▶ [Problem 1] Please list every painter, musician and writer named in the passage on creativity and competitions, keeping the spelling used there.
▶ [Problem 2] According to the passage on creativity and competitions, as what kind of work did critics dismiss Heart of Darkness?
#### Passage
Vincent Van Gogh severed his ear when he got into a fight with Paul Gaugin, a friend and a fellow artist. He painted a picture of himself with a bandaged ear and died regarded as a pauper and madman. Paul Gaugin fared hardly any better in his lifetime. And yet now, their art is seen as priceless.
In music, Salieri was better regarded than Mozart… and yet Mozart lives today when the only place one gets to hear Salieri’s music is in Amadeus, the movie on Mozart’s life.
The Great Gatsby by F. scott Fitzgerald was regarded as ‘ tawdry’ and ‘ absurd’ by the media when it was published and Joseph Conrad’s masterpiece, Heart of Darkness, was dismissed as a ‘minor’ work by critics. And yet both of these have later been made into Hollywood films and popularized.
Did these writers or artistes compete for the top billing?
I think not. But they created what they felt from the heart. They created with passion. They had no intention of double spacing or typifying their art forms or giving exams and fitting it into a mold so that it could get the first place or be selected for an exhibition or a book or magazine by a publisher.
Being a person who enjoys experimenting with words, enjoys the rhythm of them, the feel of them, the sensuality of them, the power they possess and the passion they can generate, I want to share why I do not feel creativity can be measured by competitions.
########
#### Dataset extract
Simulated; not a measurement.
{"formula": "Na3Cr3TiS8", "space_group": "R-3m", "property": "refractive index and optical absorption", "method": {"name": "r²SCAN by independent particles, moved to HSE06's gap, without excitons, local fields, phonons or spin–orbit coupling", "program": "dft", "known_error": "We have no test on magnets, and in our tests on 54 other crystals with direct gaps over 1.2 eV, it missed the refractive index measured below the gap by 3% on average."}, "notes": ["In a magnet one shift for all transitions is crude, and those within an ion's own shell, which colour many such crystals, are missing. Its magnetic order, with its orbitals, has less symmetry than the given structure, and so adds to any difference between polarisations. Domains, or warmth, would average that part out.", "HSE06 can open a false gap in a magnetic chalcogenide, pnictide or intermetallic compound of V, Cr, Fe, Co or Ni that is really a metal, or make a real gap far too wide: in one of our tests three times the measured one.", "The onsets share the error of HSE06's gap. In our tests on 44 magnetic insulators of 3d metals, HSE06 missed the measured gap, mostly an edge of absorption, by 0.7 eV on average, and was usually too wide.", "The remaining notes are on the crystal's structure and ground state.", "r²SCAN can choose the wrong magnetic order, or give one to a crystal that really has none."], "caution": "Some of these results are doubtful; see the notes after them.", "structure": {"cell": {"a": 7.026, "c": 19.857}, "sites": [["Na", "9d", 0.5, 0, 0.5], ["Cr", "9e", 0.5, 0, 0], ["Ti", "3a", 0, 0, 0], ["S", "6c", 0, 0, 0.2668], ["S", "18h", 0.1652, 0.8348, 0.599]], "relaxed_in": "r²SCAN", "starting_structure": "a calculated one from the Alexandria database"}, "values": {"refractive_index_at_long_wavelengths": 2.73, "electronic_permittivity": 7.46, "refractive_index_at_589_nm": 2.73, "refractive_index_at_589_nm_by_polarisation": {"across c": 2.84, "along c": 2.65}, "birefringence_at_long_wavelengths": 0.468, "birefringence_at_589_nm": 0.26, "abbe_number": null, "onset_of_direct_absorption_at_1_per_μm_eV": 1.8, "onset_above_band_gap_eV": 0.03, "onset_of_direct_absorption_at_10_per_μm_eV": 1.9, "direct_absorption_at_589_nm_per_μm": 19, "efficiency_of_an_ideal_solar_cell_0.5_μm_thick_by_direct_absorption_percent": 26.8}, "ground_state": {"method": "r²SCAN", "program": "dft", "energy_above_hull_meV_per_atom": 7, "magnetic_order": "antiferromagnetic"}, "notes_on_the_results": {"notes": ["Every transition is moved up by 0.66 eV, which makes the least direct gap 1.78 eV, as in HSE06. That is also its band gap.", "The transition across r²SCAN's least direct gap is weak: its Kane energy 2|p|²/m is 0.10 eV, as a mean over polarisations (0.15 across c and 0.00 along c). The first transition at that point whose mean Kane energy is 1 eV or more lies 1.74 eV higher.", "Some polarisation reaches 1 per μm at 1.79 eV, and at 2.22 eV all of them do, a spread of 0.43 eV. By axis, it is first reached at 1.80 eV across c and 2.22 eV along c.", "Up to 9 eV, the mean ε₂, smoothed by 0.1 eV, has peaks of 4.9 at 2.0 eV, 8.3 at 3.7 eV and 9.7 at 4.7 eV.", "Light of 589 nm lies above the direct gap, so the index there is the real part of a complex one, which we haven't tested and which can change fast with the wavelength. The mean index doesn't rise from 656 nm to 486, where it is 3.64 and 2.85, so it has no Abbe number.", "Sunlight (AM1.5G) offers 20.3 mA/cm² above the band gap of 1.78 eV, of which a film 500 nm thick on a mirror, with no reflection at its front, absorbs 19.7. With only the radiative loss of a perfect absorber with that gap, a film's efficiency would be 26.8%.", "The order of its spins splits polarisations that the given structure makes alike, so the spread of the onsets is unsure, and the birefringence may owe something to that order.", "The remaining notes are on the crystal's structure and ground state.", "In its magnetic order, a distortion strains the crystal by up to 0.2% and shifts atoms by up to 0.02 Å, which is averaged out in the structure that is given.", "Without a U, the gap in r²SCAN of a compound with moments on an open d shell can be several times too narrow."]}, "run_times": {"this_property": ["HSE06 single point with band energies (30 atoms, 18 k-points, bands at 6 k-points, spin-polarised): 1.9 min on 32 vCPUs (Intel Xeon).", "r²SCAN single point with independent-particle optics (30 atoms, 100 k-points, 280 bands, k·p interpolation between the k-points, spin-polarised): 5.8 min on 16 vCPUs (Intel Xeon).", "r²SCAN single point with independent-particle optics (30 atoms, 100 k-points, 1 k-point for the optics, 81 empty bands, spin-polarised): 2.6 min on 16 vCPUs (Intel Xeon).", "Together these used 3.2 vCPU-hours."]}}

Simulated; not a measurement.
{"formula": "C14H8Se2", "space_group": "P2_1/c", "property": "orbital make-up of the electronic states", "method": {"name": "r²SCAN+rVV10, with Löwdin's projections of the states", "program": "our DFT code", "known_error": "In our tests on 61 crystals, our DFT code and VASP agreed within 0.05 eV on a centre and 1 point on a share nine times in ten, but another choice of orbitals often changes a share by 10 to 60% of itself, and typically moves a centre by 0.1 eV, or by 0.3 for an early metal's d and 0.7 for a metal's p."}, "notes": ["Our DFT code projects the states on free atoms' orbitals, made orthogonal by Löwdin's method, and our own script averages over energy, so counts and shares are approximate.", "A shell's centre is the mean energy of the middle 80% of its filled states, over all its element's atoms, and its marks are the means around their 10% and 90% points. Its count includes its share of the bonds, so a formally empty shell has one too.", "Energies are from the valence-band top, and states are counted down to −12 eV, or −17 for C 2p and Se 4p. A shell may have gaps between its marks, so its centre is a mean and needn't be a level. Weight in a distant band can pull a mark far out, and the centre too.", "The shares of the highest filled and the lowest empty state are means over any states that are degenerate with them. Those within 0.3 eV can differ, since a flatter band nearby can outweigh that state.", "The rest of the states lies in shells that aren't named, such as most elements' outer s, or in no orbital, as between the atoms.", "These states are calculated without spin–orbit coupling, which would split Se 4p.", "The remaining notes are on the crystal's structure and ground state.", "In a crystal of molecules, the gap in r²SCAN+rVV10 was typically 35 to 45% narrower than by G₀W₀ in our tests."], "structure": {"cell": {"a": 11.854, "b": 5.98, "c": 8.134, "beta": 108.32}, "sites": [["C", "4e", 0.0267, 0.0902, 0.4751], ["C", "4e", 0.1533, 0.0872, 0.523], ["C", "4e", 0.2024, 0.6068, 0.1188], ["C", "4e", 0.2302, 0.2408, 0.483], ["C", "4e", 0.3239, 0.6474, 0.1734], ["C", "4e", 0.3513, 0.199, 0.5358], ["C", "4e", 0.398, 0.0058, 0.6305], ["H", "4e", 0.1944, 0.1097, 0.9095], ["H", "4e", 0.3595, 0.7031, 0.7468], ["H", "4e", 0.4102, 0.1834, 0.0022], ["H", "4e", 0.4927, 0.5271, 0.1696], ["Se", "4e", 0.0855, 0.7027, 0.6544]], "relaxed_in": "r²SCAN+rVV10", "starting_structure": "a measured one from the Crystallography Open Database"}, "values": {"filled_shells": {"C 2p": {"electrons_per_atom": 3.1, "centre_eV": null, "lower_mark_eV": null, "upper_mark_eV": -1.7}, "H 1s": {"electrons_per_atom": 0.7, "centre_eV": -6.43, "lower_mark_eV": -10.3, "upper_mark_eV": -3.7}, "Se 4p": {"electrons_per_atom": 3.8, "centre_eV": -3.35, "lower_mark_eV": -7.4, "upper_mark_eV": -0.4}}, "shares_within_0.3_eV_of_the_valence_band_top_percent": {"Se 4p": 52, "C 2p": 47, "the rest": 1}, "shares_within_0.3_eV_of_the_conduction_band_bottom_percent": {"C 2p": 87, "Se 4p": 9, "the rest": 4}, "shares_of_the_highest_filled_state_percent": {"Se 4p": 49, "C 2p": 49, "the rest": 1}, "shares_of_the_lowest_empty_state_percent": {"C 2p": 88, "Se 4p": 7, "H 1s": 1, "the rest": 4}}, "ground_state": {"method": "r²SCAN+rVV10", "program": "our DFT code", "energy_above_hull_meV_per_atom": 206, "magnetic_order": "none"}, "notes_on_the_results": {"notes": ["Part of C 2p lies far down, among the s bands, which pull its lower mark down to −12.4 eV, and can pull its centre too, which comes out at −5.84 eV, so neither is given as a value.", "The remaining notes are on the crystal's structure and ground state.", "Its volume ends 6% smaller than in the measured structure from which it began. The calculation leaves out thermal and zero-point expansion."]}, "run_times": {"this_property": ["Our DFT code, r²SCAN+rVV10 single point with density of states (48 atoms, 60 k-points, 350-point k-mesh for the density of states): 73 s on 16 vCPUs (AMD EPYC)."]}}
########
#### Dataset extract
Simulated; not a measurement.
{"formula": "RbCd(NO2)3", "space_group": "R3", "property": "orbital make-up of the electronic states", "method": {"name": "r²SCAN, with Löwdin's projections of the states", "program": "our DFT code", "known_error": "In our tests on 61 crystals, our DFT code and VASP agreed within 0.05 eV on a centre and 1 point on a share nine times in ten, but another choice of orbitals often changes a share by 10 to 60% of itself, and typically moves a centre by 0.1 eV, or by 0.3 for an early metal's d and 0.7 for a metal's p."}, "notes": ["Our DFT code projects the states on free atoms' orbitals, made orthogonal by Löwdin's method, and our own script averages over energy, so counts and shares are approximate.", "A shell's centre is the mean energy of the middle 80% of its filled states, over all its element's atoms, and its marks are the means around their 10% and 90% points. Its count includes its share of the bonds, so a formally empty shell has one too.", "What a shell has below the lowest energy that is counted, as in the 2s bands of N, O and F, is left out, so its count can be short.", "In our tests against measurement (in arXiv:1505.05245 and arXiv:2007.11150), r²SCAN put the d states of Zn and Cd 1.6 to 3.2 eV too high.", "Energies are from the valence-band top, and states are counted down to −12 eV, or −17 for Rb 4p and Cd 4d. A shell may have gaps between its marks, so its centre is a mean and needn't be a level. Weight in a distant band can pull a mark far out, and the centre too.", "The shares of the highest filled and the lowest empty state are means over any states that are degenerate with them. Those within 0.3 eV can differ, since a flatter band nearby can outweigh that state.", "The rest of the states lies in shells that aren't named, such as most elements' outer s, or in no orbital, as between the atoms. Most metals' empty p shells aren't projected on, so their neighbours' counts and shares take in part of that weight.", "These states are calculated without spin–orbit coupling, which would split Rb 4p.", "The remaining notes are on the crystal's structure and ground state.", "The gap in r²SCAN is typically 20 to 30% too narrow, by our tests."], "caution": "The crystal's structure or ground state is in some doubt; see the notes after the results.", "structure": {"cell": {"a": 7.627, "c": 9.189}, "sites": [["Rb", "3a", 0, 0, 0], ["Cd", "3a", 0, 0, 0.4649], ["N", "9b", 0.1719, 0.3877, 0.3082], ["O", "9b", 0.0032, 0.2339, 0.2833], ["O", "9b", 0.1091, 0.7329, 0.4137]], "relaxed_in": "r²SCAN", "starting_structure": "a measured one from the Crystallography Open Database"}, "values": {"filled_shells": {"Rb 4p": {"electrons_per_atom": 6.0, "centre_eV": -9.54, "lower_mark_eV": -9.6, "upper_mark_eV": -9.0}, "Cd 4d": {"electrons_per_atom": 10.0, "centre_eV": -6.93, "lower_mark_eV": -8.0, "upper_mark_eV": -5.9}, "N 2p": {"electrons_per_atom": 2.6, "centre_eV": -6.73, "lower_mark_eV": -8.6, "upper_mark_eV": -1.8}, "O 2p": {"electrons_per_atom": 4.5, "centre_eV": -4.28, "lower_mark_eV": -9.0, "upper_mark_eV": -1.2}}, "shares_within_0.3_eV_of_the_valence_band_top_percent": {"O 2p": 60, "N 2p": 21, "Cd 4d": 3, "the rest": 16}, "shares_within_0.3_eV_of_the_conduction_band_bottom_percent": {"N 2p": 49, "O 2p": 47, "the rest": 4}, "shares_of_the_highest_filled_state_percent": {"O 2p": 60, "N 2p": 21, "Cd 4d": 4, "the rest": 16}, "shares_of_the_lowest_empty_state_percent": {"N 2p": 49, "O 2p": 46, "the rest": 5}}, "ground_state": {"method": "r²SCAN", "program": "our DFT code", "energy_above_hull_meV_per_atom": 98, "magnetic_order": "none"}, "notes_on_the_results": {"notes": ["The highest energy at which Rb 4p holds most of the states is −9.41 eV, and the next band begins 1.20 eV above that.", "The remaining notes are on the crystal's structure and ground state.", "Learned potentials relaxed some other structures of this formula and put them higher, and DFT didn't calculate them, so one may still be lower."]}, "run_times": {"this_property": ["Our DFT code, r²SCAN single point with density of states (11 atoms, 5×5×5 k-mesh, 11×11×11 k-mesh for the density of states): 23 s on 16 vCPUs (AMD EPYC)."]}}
########
#### Dataset extract
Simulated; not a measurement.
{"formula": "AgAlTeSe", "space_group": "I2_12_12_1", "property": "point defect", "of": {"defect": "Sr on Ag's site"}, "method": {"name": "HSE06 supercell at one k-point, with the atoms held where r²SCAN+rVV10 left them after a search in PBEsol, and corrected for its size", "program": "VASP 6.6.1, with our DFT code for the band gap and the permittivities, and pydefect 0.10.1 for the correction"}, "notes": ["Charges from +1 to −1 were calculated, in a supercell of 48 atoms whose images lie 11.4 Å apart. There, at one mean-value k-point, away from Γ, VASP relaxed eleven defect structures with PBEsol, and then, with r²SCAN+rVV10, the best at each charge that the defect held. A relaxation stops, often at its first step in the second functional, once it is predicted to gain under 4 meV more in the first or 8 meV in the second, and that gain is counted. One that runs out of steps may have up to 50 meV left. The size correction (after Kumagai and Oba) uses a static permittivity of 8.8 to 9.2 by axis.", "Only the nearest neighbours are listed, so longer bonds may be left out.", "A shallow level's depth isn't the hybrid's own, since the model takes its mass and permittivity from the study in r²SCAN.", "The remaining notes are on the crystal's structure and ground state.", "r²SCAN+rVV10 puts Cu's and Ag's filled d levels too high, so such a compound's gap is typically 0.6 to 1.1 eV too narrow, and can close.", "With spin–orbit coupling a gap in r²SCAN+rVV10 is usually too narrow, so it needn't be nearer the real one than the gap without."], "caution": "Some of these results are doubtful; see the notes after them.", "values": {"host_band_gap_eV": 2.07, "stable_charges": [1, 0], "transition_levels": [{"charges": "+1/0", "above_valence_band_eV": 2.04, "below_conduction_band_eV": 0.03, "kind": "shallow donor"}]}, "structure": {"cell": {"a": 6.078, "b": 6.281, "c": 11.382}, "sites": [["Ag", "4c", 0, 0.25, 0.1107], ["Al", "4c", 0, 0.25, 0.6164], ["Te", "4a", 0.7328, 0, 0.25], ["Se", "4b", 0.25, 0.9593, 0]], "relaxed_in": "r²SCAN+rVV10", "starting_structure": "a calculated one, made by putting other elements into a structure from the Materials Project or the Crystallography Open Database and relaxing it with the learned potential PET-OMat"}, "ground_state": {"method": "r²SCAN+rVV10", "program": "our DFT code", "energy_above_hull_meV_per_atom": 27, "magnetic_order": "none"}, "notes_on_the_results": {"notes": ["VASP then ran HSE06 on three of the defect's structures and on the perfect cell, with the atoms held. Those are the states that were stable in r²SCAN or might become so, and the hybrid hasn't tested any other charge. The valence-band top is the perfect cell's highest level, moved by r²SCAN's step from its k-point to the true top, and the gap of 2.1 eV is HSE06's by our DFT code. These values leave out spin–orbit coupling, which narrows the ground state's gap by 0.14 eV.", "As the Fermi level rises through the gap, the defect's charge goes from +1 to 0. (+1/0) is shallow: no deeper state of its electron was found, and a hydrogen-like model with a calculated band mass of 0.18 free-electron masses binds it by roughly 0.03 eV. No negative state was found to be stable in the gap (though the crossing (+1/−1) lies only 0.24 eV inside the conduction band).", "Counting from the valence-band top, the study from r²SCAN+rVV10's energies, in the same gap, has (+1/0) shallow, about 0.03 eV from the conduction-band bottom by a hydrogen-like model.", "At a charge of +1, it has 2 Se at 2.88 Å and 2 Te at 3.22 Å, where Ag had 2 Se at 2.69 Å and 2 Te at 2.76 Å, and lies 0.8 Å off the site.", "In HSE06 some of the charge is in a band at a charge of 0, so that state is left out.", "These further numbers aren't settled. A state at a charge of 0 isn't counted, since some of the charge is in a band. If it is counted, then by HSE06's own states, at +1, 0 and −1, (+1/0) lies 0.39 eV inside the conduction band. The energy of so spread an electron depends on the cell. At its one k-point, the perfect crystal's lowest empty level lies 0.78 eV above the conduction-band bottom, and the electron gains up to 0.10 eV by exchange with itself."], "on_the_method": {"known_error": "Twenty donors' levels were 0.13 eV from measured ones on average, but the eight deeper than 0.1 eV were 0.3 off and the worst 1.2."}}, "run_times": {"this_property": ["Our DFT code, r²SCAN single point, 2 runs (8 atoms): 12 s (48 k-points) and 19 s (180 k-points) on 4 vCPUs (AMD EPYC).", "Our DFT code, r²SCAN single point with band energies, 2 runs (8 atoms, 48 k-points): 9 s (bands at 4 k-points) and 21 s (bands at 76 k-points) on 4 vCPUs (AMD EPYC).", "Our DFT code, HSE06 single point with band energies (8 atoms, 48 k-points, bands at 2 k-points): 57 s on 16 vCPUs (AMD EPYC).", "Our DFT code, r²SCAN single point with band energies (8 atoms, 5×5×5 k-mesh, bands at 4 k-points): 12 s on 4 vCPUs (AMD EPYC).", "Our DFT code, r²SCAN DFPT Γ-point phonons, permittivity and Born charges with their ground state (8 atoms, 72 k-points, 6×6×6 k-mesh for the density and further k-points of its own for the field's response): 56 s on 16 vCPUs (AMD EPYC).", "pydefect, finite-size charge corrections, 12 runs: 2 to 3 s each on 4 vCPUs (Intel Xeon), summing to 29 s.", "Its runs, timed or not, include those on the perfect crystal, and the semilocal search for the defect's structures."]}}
########
▶ [Task response 1] Vincent Van Gogh, Paul Gaugin, Salieri, Mozart, F. scott Fitzgerald, Joseph Conrad

▶ [Task response 2] A "minor" work.